§ **TASK TO COMPLETE**: Please repeat the lines below exactly. Begin with the line containing "Q: What does SevenNet-0" and go on through the line containing "Experiment gives unstrained".

Dataset entries:
# # # #

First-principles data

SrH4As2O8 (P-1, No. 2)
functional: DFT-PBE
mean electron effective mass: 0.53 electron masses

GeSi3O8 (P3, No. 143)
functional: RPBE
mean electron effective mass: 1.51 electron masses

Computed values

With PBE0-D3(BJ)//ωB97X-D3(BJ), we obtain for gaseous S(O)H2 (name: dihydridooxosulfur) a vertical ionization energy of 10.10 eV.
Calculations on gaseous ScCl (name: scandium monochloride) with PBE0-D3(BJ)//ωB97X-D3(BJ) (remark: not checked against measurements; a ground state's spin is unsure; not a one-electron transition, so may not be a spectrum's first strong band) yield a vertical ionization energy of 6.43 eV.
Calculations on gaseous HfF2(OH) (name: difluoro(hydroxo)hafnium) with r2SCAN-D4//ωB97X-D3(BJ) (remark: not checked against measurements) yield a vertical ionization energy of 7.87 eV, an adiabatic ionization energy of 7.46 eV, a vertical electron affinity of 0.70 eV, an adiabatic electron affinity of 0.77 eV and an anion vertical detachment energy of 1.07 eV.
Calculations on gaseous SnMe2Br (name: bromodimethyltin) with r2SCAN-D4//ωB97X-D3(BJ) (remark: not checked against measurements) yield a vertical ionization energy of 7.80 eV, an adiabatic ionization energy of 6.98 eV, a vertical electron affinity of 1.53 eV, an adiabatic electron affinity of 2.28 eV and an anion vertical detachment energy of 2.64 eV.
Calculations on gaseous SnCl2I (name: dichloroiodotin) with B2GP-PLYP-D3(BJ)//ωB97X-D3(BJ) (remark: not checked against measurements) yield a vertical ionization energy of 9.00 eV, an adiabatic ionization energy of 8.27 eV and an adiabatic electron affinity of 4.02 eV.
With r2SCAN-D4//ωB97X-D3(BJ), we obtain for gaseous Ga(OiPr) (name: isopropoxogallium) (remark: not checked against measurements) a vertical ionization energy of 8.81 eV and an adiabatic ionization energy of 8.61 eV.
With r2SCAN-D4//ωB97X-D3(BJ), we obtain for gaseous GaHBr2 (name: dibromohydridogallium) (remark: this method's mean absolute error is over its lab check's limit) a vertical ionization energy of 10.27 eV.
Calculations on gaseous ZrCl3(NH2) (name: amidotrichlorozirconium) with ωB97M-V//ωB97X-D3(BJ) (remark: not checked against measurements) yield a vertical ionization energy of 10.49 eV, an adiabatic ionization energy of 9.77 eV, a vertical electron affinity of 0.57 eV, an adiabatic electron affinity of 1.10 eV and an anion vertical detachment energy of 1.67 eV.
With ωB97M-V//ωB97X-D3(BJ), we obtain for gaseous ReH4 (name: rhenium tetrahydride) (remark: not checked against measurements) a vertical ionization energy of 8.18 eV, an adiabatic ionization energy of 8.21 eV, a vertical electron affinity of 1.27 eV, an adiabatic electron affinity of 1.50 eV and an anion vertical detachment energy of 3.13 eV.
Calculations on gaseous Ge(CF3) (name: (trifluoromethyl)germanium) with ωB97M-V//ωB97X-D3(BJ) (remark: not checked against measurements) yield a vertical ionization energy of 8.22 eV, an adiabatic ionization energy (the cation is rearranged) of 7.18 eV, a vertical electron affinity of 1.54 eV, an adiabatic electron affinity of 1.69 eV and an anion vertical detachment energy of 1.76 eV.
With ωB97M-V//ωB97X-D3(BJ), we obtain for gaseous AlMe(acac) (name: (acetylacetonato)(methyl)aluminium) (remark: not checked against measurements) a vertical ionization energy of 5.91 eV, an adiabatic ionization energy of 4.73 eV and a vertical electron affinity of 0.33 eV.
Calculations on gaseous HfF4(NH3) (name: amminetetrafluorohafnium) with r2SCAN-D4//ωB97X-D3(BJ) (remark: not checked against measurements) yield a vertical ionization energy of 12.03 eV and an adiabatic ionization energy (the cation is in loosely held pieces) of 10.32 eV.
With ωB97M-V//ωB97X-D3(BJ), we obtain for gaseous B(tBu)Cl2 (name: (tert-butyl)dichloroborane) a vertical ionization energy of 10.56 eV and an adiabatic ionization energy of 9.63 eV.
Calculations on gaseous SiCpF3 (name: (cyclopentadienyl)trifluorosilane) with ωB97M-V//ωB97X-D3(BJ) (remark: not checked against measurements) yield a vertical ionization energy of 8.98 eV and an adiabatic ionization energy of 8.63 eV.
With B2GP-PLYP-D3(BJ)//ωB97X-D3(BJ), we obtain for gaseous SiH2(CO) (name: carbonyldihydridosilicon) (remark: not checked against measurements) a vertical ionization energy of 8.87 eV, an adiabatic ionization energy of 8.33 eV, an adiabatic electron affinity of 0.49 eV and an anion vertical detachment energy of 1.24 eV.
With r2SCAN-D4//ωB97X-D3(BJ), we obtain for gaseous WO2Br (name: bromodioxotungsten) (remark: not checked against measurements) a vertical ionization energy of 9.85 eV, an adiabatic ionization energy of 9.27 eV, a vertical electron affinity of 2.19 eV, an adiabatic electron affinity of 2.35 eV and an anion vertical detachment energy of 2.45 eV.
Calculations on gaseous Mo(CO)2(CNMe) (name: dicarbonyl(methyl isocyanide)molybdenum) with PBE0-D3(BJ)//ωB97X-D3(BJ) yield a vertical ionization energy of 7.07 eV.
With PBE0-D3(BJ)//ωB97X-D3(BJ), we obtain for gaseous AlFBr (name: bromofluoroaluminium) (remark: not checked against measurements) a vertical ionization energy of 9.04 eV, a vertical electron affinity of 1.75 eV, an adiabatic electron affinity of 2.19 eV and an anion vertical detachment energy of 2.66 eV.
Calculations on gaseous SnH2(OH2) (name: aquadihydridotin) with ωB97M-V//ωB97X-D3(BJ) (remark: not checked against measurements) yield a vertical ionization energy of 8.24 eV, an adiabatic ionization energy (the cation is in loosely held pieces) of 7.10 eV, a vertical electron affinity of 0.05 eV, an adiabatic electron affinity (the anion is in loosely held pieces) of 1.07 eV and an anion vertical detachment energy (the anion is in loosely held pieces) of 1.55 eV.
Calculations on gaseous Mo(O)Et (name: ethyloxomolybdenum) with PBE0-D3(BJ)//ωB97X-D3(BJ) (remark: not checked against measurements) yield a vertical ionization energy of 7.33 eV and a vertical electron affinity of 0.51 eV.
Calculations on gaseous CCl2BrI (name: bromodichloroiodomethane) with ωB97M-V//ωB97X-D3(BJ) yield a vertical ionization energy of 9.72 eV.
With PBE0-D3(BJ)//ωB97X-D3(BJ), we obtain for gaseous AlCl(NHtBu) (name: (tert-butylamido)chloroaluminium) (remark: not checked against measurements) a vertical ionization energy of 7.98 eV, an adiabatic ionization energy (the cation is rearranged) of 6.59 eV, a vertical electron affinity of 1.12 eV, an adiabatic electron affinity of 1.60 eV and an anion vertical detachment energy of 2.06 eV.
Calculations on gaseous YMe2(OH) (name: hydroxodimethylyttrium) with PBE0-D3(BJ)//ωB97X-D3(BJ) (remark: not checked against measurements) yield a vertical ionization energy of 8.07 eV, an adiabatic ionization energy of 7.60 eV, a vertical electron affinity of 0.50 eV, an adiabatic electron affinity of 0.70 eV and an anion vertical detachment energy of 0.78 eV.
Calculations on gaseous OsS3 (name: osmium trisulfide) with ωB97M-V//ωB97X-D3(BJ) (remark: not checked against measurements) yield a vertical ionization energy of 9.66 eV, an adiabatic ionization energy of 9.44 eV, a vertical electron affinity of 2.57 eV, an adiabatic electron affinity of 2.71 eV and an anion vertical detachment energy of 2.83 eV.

# # # #

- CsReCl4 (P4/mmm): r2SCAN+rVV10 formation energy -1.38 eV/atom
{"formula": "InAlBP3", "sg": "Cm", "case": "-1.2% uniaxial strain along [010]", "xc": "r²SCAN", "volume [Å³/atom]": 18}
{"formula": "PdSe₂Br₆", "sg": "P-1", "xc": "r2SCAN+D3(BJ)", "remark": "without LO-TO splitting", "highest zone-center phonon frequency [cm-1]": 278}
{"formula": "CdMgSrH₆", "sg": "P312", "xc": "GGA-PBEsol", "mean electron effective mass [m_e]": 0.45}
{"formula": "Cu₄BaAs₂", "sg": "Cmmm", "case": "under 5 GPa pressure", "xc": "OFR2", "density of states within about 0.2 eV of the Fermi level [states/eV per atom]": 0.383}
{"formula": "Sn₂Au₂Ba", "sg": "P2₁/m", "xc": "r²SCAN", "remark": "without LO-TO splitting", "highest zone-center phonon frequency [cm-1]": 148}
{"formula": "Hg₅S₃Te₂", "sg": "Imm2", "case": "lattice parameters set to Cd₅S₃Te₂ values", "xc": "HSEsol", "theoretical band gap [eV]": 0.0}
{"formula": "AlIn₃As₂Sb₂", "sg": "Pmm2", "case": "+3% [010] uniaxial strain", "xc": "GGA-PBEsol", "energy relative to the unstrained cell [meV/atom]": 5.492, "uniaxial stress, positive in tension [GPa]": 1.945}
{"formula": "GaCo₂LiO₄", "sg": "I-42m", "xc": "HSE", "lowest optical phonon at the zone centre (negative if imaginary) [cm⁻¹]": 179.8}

# # # #

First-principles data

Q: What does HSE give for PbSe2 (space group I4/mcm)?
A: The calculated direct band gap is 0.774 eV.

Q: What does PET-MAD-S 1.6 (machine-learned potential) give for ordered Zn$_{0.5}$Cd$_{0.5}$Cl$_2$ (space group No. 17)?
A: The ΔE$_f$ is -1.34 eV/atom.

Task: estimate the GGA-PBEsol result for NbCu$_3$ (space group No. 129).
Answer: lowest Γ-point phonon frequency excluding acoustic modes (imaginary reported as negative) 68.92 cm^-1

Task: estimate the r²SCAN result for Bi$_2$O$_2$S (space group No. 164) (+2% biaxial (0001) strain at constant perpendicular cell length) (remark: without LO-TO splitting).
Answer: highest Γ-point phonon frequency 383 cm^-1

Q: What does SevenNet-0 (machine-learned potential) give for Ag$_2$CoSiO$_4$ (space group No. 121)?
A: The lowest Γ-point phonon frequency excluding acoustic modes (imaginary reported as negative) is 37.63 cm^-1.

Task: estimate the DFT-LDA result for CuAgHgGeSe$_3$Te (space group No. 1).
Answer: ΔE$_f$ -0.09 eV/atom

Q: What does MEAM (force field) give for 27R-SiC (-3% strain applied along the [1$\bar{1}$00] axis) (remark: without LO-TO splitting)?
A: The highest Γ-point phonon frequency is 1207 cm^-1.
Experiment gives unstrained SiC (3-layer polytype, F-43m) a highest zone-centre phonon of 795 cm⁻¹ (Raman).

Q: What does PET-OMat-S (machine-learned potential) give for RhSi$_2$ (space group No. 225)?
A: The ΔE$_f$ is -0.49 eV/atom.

# # # #

§ **FINISHED EXERCISE**:
Q: What does SevenNet-0 (machine-learned potential) give for Ag$_2$CoSiO$_4$ (space group No. 121)?
A: The lowest Γ-point phonon frequency excluding acoustic modes (imaginary reported as negative) is 37.63 cm^-1.

Task: estimate the DFT-LDA result for CuAgHgGeSe$_3$Te (space group No. 1).
Answer: ΔE$_f$ -0.09 eV/atom

Q: What does MEAM (force field) give for 27R-SiC (-3% strain applied along the [1$\bar{1}$00] axis) (remark: without LO-TO splitting)?
A: The highest Γ-point phonon frequency is 1207 cm^-1.
Experiment gives unstrained SiC (3-layer polytype, F-43m) a highest zone-centre phonon of 795 cm⁻¹ (Raman).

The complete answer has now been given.